Brit Prime Minister David Cameron Defies Leveson Report Over Press Laws
Cameron is prepared to block Leveson's key recommendation of new laws to regulate newspapers over fears it could undermine freedom of speech.
LONDON: U.K. Prime Minister David Cameron said Thursday he has "serious misgivings and concerns" about state regulation of the press, after Lord Justice Leveson said there should be new laws to set up a newspaper watchdog, according to the Telegraph.
Speaking in the House of Commons, Cameron said he was "wary" of any regulation that has "the potential to infringe on free speech."
"We should think very, very carefully about crossing this line," he told ministers.
The Prime Minister said a new system that "complies with the Leveson principles should be put in place rapidly" but he does not believe laws are necessary to do so.

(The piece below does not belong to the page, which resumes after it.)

the same search were set against experiments, mostly for small molecules on silicon and metals, r²SCAN+rVV10's energy from the gas was off by 0.38 eV on average (76% of their mean size), and too low in 18. Against seven measured activation energies of eliminations from silanes, halodisilanes and germanes in the gas, r²SCAN+rVV10 with zero-point terms was off by 0.18 eV on average (8%), and missed our mark on the changes between like reactions (0.28 eV off, or about 100% of their mean size). On those molecules ωB97M-V (7%) and CCSD(T) (5%) met our marks. The highest step of one atom's removal didn't predict the measured activation energies of eight whole etches of Si and SiO₂, and missed our mark. Four of those, all by halogens or their atoms, had a stage for which no path to a stable product was found, and the other four were off by 1.0 eV on average (about 80%). These checks, and any counts of repeated searches, are from calculations in our DFT code, another code. The quickest 15 of 28 steps that were searched afresh in both codes had the same outcomes, and their r²SCAN+rVV10 barriers and other energies differed by a mean 0.012 eV (about 1%), and at most 0.04 eV. The other 13 are pending. RPBE has no dispersion term, so can put a state that dispersion binds, as it does a large adsorbed molecule, far too high. The methods' agreement is therefore also counted without it. A value “on a cluster” is a hybrid's on the slab, corrected to the named method on a cluster that is cut from it, and so isn't independent of that hybrid's."], "members": [{"member": "0, (*O)₃SiF, bond to *O (a back bond)", "r²SCAN+rVV10": 1.17, "CCSD(T) on a cluster": 1.35, "HSE06-D3(BJ)": 1.21, "rev-vdW-DF2": 1.09, "RPBE": 1.19, "ωB97M-V on a cluster": 1.24}, {"member": "1, (*O)₂SiF₂, bond to *O (a back bond)", "r²SCAN+rVV10": 1.07, "CCSD(T) on a cluster": 1.28, "HSE06-D3(BJ)": 1.15, "rev-vdW-DF2": 1.01, "RPBE": 1.19, "ωB97M-V on a cluster": 1.16}, {"member": "2, (*O)SiF₃, bond to *O (a back bond)", "r²SCAN+rVV10": 1.25, "CCSD(T) on a cluster": 1.43, "HSE06-D3(BJ)": 1.28, "rev-vdW-DF2": 1.2, "RPBE": 1.31, "ωB97M-V on a cluster": 1.32}], "agreement": {"margin": 0.03, "all methods but CCSD(T) on a cluster and RPBE and ωB97M-V on a cluster": {"on_each_member's_sign": {"agree": 3, "disagree": 0}, "on_each_pair's_order": {"agree": 3, "disagree": 0}}, "all methods": {"on_each_member's_sign": {"agree": 3, "disagree": 0}, "on_each_pair's_order": {"agree": 2, "disagree": 0, "too_close_to_tell": 1}}, "HSE06-D3(BJ) against r²SCAN+rVV10": {"on_each_member's_sign": {"agree": 3, "disagree": 0}, "on_each_pair's_order": {"agree": 3, "disagree": 0}, "mean_difference": 0.05, "mean_absolute_difference_as_percent_of_the_mean_size": 4.3, "mean_absolute_difference_in_changes_between_members_as_percent_of_their_mean_size": 27.8}, "rev-vdW-DF2 against r²SCAN+rVV10": {"on_each_member's_sign": {"agree": 3, "disagree": 0}, "on_each_pair's_order": {"agree": 3, "disagree": 0}, "mean_difference": -0.0633, "mean_absolute_difference_as_percent_of_the_mean_size": 5.4, "mean_absolute_difference_in_changes_between_members_as_percent_of_their_mean_size": 16.7}, "CCSD(T) on a cluster against r²SCAN+rVV10": {"on_each_member's_sign": {"agree": 3, "disagree": 0}, "on_each_pair's_order": {"agree": 3, "disagree": 0}, "mean_difference": 0.19, "mean_absolute_difference_as_percent_of_the_mean_size": 16.3, "mean_absolute_difference_in_changes_between_members_as_percent_of_their_mean_size": 16.7}, "RPBE against r²SCAN+rVV10": {"on_each_member's_sign": {"agree": 3, "disagree": 0}, "on_each_pair's_order": {"agree": 2, "disagree": 0, "too_close_to_tell": 1}, "mean_difference": 0.0667, "mean_absolute_difference_as_percent_of_the_mean_size": 5.7, "mean_absolute_difference_in_changes_between_members_as_percent_of_their_mean_size": 55.6}, "ωB97M-V on a cluster against r²SCAN+rVV10": {"on_each_member's_sign": {"agree": 3, "disagree": 0}, "on_each_pair's_order": {"agree": 3, "disagree": 0}, "mean_difference": 0.0767, "mean_absolute_difference_as_percent_of_the_mean_size": 6.6, "mean_absolute_difference_in_changes_between_members_as_percent_of_their_mean_size": 11.1}}}, {"quantity": "the largest rise on the whole way from the reactants to the products, any desorption included, in eV", "methods_and_checks": ["Plane-wave PAW DFT on slabs in VASP 6.6.1, with no zero-point terms. A learned potential proposed the structures, r²SCAN+rVV10 converged them, and any other method is a single point on those. Where 19 saddles from the same search were set against experiments, mostly for small molecules on silicon and metals, r²SCAN+rVV10's energy from the gas was off by 0.38 eV on average (76% of their mean size), and too low in 18. Against seven measured activation energies of eliminations from silanes, halodisilanes and germanes in the gas, r²SCAN+rVV10 with zero-point terms was off by 0.18 eV on average (8%), and missed our mark on the changes between like reactions (0.28 eV off, or about 100% of their mean size). On those molecules ωB97M-V (7%) and CCSD(T) (5%) met our marks. The highest step of one atom's removal didn't predict the measured activation energies of eight whole etches of Si and SiO₂, and missed our mark. Four of those, all by halogens or their atoms, had a stage for which no path to a stable product was found, and the other four were off by 1.0 eV on average (about 80%). These checks, and any counts of repeated searches, are from calculations in our DFT code, another code. The quickest 15 of 28 steps that were searched afresh in both codes had the same outcomes, and their r²SCAN+rVV10 barriers and other energies differed by a mean 0.012 eV (about 1%), and at most 0.04 eV. The other 13 are pending. RPBE has no dispersion term, so can put a state that dispersion binds, as it does a large adsorbed molecule, far too high. The methods' agreement is therefore also counted without it. A value “on a cluster” is a hybrid's on the slab, corrected to the named method on a cluster that is cut from it, and so isn't independent of that hybrid's."], "members": [{"member": "0, (*O)₃SiF, bond to *O (a back bond)", "r²SCAN+rVV10": 1.17, "CCSD(T) on a cluster": 1.35, "HSE06-D3(BJ)": 1.21, "rev-vdW-DF2": 1.09, "RPBE": 1.28, "ωB97M-V on a cluster": 1.24}, {"member": "1, (*O)₂SiF₂, bond to *O (a back bond)", "r²SCAN+rVV10": 1.07, "CCSD(T) on a cluster": 1.28, "HSE06-D3(BJ)": 1.15, "rev-vdW-DF2": 1.01, "RPBE": 1.28, "ωB97M-V on a cluster": 1.16}, {"member": "2, (*O)SiF₃, bond to *O (a back bond)", "r²SCAN+rVV10": 1.25, "CCSD(T) on a cluster": 1.43, "HSE06-D3(BJ)": 1.28, "rev-vdW-DF2": 1.2, "RPBE": 1.39, "ωB97M-V on a cluster": 1.32}], "agreement": {"margin": 0.03, "all methods but CCSD(T) on a cluster and RPBE and ωB97M-V on a cluster": {"on_each_member's_sign": {"agree": 3, "disagree": 0}, "on_each_pair's_order": {"agree": 3, "disagree": 0}}, "all methods": {"on_each_member's_sign": {"agree": 3, "disagree": 0}, "on_each_pair's_order": {"agree": 2, "disagree": 0, "too_close_to_tell": 1}}, "HSE06-D3(BJ) against r²SCAN+rVV10": {"on_each_member's_sign": {"agree": 3, "disagree": 0}, "on_each_pair's_order": {"agree": 3, "disagree": 0}, "mean_difference": 0.05, "mean_absolute_difference_as_percent_of_the_mean_size": 4.3, "mean_absolute_difference_in_changes_between_members_as_percent_of_their_mean_size": 27.8}, "rev-vdW-DF2 against r²SCAN+rVV10": {"on_each_member's_sign": {"agree": 3, "disagree": 0}, "on_each_pair's_order": {"agree": 3, "disagree": 0}, "mean_difference": -0.0633, "mean_absolute_difference_as_percent_of_the_mean_size": 5.4, "mean_absolute_difference_in_changes_between_members_as_percent_of_their_mean_size": 16.7}, "CCSD(T) on a cluster against r²SCAN+rVV10": {"on_each_member's_sign": {"agree": 3, "disagree": 0}, "on_each_pair's_order": {"agree": 3, "disagree": 0}, "mean_difference": 0.19, "mean_absolute_difference_as_percent_of_the_mean_size": 16.3, "mean_absolute_difference_in_changes_between_members_as_percent_of_their_mean_size": 16.7}, "RPBE against r²SCAN+rVV10": {"on_each_member's_sign": {"agree": 3, "disagree": 0}, "on_each_pair's_order": {"agree": 2, "disagree": 0, "too_close_to_tell": 1}, "mean_difference": 0.153, "mean_absolute_difference_as_percent_of_the_mean_size": 13.2, "mean_absolute_difference_in_changes_between_members_as_percent_of_their_mean_size": 55.6}, "ωB97M-V on a cluster against r²SCAN+rVV10":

"I'm not convinced that statute is necessary to achieve Lord Justice Leveson's objectives," he said.
"The danger is this would create a vehicle for politicians to impose regulations on the press."

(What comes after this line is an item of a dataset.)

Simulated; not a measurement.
{"material": "amorphous Y₀.₅Zr₀.₅O₁.₂₇N₀.₃₂ on GaN", "family": "amorphous insulators on GaN and silicon carbide", "design": {"channel": "GaN", "host": "Zr", "guest": "Y", "share": 0.5, "nitrogen": 0.2}, "what": "one periodic stack of amorphous Y₀.₅Zr₀.₅O₁.₂₇N₀.₃₂ and GaN(0001), with two interfaces", "formula": "Ga120Y21Zr21H18N135O60", "method": "Quenched from the melt with the learned potential PET-MAD, and partly relaxed in r²SCAN with the channel's inner planes held. The barriers use this stack's line-up, HSE06 edges for the channel, and dielectric-dependent PBE0 edges for the vibrating glass. The channel is two mirrored halves, whose backs are capped with hydrogen and face each other across a gap.", "check_against_measurements": {"summary": "Barriers for holes were compared with 18 photoemission values from three groups, mostly of simple oxides on GaN. A change of insulator within one group's values was 0.63 eV off, against 1.03 eV for predicting no change, but among the metal oxides alone it was hardly better than predicting no change. Barriers for electrons failed the same check (1.6 eV off, no better than no change), and oxynitrides, the interface's own dipole and the other properties are unchecked.", "properties": {"barrier for holes": {"bar": "missed, with an error in a change of 0.63 eV, where 0.5 was allowed and predicting no change gives 1.03", "least_change_taken_as_resolved": "0.65 eV"}}, "failed": {"barrier for electrons": "an error in a change of 1.63 eV, against a bar of 0.50 and 1.60 for predicting no change"}}, "known_limit": "Against 12 measured cases on GaN and SiC, ten of this method's conduction edges were within about 0.8 eV, as often high as low. MgO's was about 3 eV too low, and that of an oxide of Al and Ti 1.5 eV too high. So a change in the barrier for electrons between insulators was no better than predicting none.", "caveats": ["By our own rule, a cell is partly crystallised if its cations' strongest Bragg peak is over half a perfect crystal's. Glassy ones have 0.15 to 0.4 of it, and some lie between.", "The hybrid's gaps of these glasses can miss those of real films by about 2 eV either way. Silica's is 9.9 eV against a measured 8.9 (Afanas'ev and Stesmans, 2000), and MgO's barriers on GaN are 2.3 eV for holes and 0.1 for electrons, against a measured 1.2 and 2.8 (Supardan and colleagues, 2019)."], "against_photoemission": "This very pair wasn't compared. In the check's ZrO₂ on GaN, the insulator's conduction edge over the channel's valence edge is 0.32 eV below one group's measured value, and the barrier for holes is 0.75 eV above one group's measured value. Nitrogen moves the valence edge, and this design may miss by another amount.", "quench_ps": 13.8, "partly_crystallised": false, "strongest_bragg_peak_of_the_cations": 0.233, "barriers_ev": {"electrons": 1.6, "holes": -0.252}, "r2scan_gap_at_one_k_point_ev": 1.174, "largest_force_left_ev_angstrom": 0.109, "structure_from_learned_potential": {"lattice_angstrom": [[9.567, 5.524, 0.0], [-9.567, 5.524, 0.0], [0.0, 0.0, 46.847]], "sites_fractional": [["Ga", 0.9918, 0.4985, 0.5904], ["Ga", 0.1578, 0.8266, 0.6039], ["Ga", 0.9965, 0.9996, 0.5995], ["Ga", 0.1635, 0.3474, 0.6002], ["Ga", 0.3345, 0.6664, 0.5911], ["Ga", 0.3267, 0.1722, 0.5987], ["Ga", 0.4991, 0.4996, 0.5997], ["Ga", 0.6655, 0.8376, 0.6007], ["Ga", 0.4946, 0.0039, 0.599], ["Ga", 0.6621, 0.3322, 0.6002], ["Ga", 0.8254, 0.6674, 0.5984], ["Ga", 0.8255, 0.1658, 0.5986], ["N", 0.1643, 0.6657, 0.5857], ["N", 0.3211, 0.9974, 0.5866], ["N", 0.1586, 0.1744, 0.5864], ["N", 0.3344, 0.5002, 0.5839], ["N", 0.4982, 0.8365, 0.585], ["N", 0.4977, 0.3331, 0.585], ["N", 0.6606, 0.6701, 0.5854], ["N", 0.8305, 0.0015, 0.5854], ["N", 0.662, 0.1676, 0.5847], ["N", 0.8277, 0.5019, 0.5842], ["N", 0.9978, 0.8316, 0.5861], ["N", 0.994, 0.3327, 0.5845], ["Ga", 0.1668, 0.6691, 0.5421], ["Ga", 0.3313, 0.9997, 0.5446], ["Ga", 0.1654, 0.1672, 0.5442], ["Ga", 0.334, 0.4978, 0.5424], ["Ga", 0.5028, 0.8362, 0.5428], ["Ga", 0.4997, 0.3329, 0.5437], ["Ga", 0.6653, 0.6674, 0.5438], ["Ga", 0.8332, 0.9998, 0.5438], ["Ga", 0.6662, 0.1672, 0.5435], ["Ga", 0.8297, 0.4999, 0.5423], ["Ga", 0.0004, 0.8334, 0.5443], ["Ga", 0.9995, 0.3307, 0.5425], ["N", 0.0, 0.5, 0.5298], ["N", 0.1667, 0.8333, 0.5298], ["N", 0.0, 0.0, 0.5298], ["N", 0.1667, 0.3333, 0.5298], ["N", 0.3333, 0.6667, 0.5298], ["N", 0.3333, 0.1667, 0.5298], ["N", 0.5, 0.5, 0.5298], ["N", 0.6667, 0.8333, 0.5298], ["N", 0.5, 0.0, 0.5298], ["N", 0.6667, 0.3333, 0.5298], ["N", 0.8333, 0.6667, 0.5298], ["N", 0.8333, 0.1667, 0.5298], ["Ga", 0.0, 0.5, 0.488], ["Ga", 0.1667, 0.8333, 0.488], ["Ga", 0.0, 0.0, 0.488], ["Ga", 0.1667, 0.3333, 0.488], ["Ga", 0.3333, 0.6667, 0.488], ["Ga", 0.3333, 0.1667, 0.488], ["Ga", 0.5, 0.5, 0.488], ["Ga", 0.6667, 0.8333, 0.488], ["Ga", 0.5, 0.0, 0.488], ["Ga", 0.6667, 0.3333, 0.488], ["Ga", 0.8333, 0.6667, 0.488], ["Ga", 0.8333, 0.1667, 0.488], ["N", 0.1667, 0.6667, 0.4744], ["N", 0.3333, 1.0, 0.4744], ["N", 0.1667, 0.1667, 0.4744], ["N", 0.3333, 0.5, 0.4744], ["N", 0.5, 0.8333, 0.4744], ["N", 0.5, 0.3333, 0.4744], ["N", 0.6667, 0.6667, 0.4744], ["N", 0.8333, 1.0, 0.4744], ["N", 0.6667, 0.1667, 0.4744], ["N", 0.8333, 0.5, 0.4744], ["N", 0.0, 0.8333, 0.4744], ["N", 1.0, 0.3333, 0.4744], ["Ga", 0.1667, 0.6667, 0.4326], ["Ga", 0.3333, 1.0, 0.4326], ["Ga", 0.1667, 0.1667, 0.4326], ["Ga", 0.3333, 0.5, 0.4326], ["Ga", 0.5, 0.8333, 0.4326], ["Ga", 0.5, 0.3333, 0.4326], ["Ga", 0.6667, 0.6667, 0.4326], ["Ga", 0.8333, 1.0, 0.4326], ["Ga", 0.6667, 0.1667, 0.4326], ["Ga", 0.8333, 0.5, 0.4326], ["Ga", 0.0, 0.8333, 0.4326], ["Ga", 1.0, 0.3333, 0.4326], ["N", 0.0, 0.5, 0.4189], ["N", 0.1667, 0.8333, 0.4189], ["N", 0.0, 0.0, 0.4189], ["N", 0.1667, 0.3333, 0.4189], ["N", 0.3333, 0.6667, 0.4189], ["N", 0.3333, 0.1667, 0.4189], ["N", 0.5, 0.5, 0.4189], ["N", 0.6667, 0.8333, 0.4189], ["N", 0.5, 0.0, 0.4189], ["N", 0.6667, 0.3333, 0.4189], ["N", 0.8333, 0.6667, 0.4189], ["N", 0.8333, 0.1667, 0.4189], ["Ga", 0.0, 0.5, 0.3772], ["Ga", 0.1667, 0.8333, 0.3772], ["Ga", 0.0, 0.0, 0.3772], ["Ga", 0.1667, 0.3333, 0.3772], ["Ga", 0.3333, 0.6667, 0.3772], ["Ga", 0.3333, 0.1667, 0.3772], ["Ga", 0.5, 0.5, 0.3772], ["Ga", 0.6667, 0.8333, 0.3772], ["Ga", 0.5, 0.0, 0.3772], ["Ga", 0.6667, 0.3333, 0.3772], ["Ga", 0.8333, 0.6667, 0.3772], ["Ga", 0.8333, 0.1667, 0.3772], ["N", 0.1667, 0.6667, 0.3635], ["N", 0.3333, 1.0, 0.3635], ["N", 0.1667, 0.1667, 0.3635], ["N", 0.3333, 0.5, 0.3635], ["N", 0.5, 0.8333, 0.3635], ["N", 0.5, 0.3333, 0.3635], ["N", 0.6667, 0.6667, 0.3635], ["N", 0.8333, 1.0, 0.3635], ["N", 0.6667, 0.1667, 0.3635], ["N", 0.8333, 0.5, 0.3635], ["N", 0.0, 0.8333, 0.3635], ["N", 1.0, 0.3333, 0.3635], ["H", 0.3333, 1.0,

Cameron also said he is "instinctively concerned" about changing data protection laws, as this could "wreck proper investigative journalism in our country."
He made clear that "the system we have is badly broken and has let down victims badly" and said he is in favor of independent regulator.
He also supported plans to record meetings between journalists, senior police officers and politicians.
However, he said the whole House of Commons must think carefully before taking the "enormous step" of bringing in laws setting up a new press watchdog, said the Telegraph.
Cameron's speech is also likely to divide his members of parliament, with dozens supporting press laws and dozens fighting to keep them off the statute book.